Do Storage Conditions Affect Collected Cookstove Emission Samples? Implications for Field Studies
Citation:
Mutlu, E., T. Cristy, S. Waidyanatha, R. Chartier, J. Jetter, Todd Krantz, G. Shen, W. Champion, B. Miller, J. Richey, B. Burbank, AND C. Rider. Do Storage Conditions Affect Collected Cookstove Emission Samples? Implications for Field Studies. ANALYTICAL LETTERS. Taylor & Francis, Inc., Philadelphia, PA, , NA, (2022).
Impact/Purpose:
Household air pollution from solid-fuel stoves is the most significant environmental problem that affects human health worldwide. The WHO (World Health Organization) estimates that 3-4 million premature deaths annually are caused by household air pollution, mainly from emissions from cookstoves in the developing world. Additionally, household solid fuel use contributes significantly to ambient black carbon, and transboundary transport of pollutants from millions of stoves in Asia affects ambient air quality in the western U.S. The EPA ORD (Office of Research and Development) is conducting research and activities to address the problem in coordination with a much larger international effort led by the Clean Cooking Alliance. This article provides an evaluation of storage stability and composition of cookstove emission filter samples.
Description:
Cookstove emissions are a significant source of indoor air pollution and have been associated with various acute and chronic illnesses in children and adults.
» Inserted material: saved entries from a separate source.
compound  symmetry  case  method  remark  result
triclinic CO6Zr2  P-1  -  ML-DFT-HSE06  without LO-TO splitting  highest Γ-point phonon frequency 1666 cm⁻¹
Ag(001)/TiN(110) interface  -  -  ML-r2SCAN+rVV10  this method failed a lab check  ideal work of separation 1.98 J m⁻²
In0.75Al0.25As0.5625P0.4375/AlAs0.375Sb0.625 heterostructure on a (001) In0.375Al0.625As substrate  -  -  ML-HSE06 + SOC  this method failed a lab check  VBO (In0.75Al0.25As0.5625P0.4375 − AlAs0.375Sb0.625) -0.48 eV
monoclinic Cs2F6KTl  C2/m  -  ML-DFT-r2SCAN  -  heat of formation -2.69 eV atom⁻¹
amorphous Si77La17Ti6 oxide  -  -  ML-DFT-r2SCAN  a learned potential made the glass  energy of formation per atom -3.07 eV atom⁻¹
trigonal CaCsO8ReW  P3m1  300 K  ML-DFT-r2SCAN  -  monoisotopic lattice thermal conductivity 0.75 W/m·K
non-crystalline In0.68Ga0.2Zn0.12O1.44  -  -  ML-r2SCAN+rVV10  a learned potential made the glass  ΔE_form -1.80 eV atom⁻¹
interface between CoPt and SiO2  -  -  ML-DFT-r2SCAN  a learned potential made the glass  W_sep (unrelaxed) 0.58 J m⁻²
LaZn3P3  Pnma  (010) surface, from the bulk band edges  ML-DFT-r2SCAN  -  IP 4.34 eV
Ag(111)/NaCl(110) interface  -  -  ML-r2SCAN+rVV10 with HSE06 band edges  -  Schottky barrier Φ_n 2.84 eV
KTbGeO4  Pnma  -  ML-DFT-r2SCAN  without LO-TO splitting  highest Γ-point phonon frequency 847 cm⁻¹
trigonal HfPS2Sc  P3m1  -  ML-r2SCAN+rVV10, without spin-orbit coupling, averaged at 300 K, over all directions  -  direction-averaged hole mass 0.58 m_e
monolayer MoSSe (S side down) on NbS2  -  -  ML-r2SCAN+rVV10 with HSE06 band edges  this method failed a lab check  Schottky barrier Φ_n 1.55 eV
tetragonal AlGa3P4  I-42m  -  ML-DFT-r2SCAN  -  electronic part of the relative permittivity at the r²SCAN level 8.8
orthorhombic KNbO3(100)/cubic ErNiSb(100)  -  -  ML-r2SCAN+rVV10 with HSE06 band edges  4f levels left out  VBO (KNbO3 − ErNiSb) -3.64 eV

Polycyclic aromatic compounds (PACs), ubiquitous environmental contaminants, are associated with exposure to woodsmoke emissions and subsequent health effects. The levels of extractable organic material (EOM), particulate matter (PM), and PACs in emissions are some endpoints that researchers use to evaluate emissions from combustion of fuels. An important question is whether the samples collected in the field or in laboratory settings are stable over the duration of the research. To investigate this, filters were collected to mimic field conditions and laboratory conditions. Red oak was burned in a natural-draft stove and particulate matter with an aerodynamic diameter ≤ 2.5 µm (PM2.5) was collected on polytetrafluoroethylene (PTFE) filters. Filters were stored at either ambient temperature (~25°C), -20°C, or -80 °C up to 3 months and extracted in dichloromethane. The effects of storage temperature and length on stability were evaluated by quantifying EOM, PM2.5, and PAC levels in the filter extracts. PM2.5 in both simulated field and laboratory samples was similar regardless of the storage condition or duration. The percent EOM was estimated by gravimetric methods. Laboratory filters had lower EOM than simulated field filters. A two-way ANOVA model with fixed effects for storage time and temperature showed an interaction effect between the time and temperature variables; the effect of storage temperature differed between times only for the field samples while no statistical difference was found for the laboratory samples. The extracts were also analyzed by gas chromatography and 22 PACs were quantified to determine similarities and/or differences between the conditions. A general trend was observed where lower mass PACs decreased more rapidly (likely due to higher volatility) compared to the higher mass compounds, which either increased or slightly decreased. Taken collectively, these data suggest that storing samples in colder conditions may help maintain the stability of compounds such as PACs.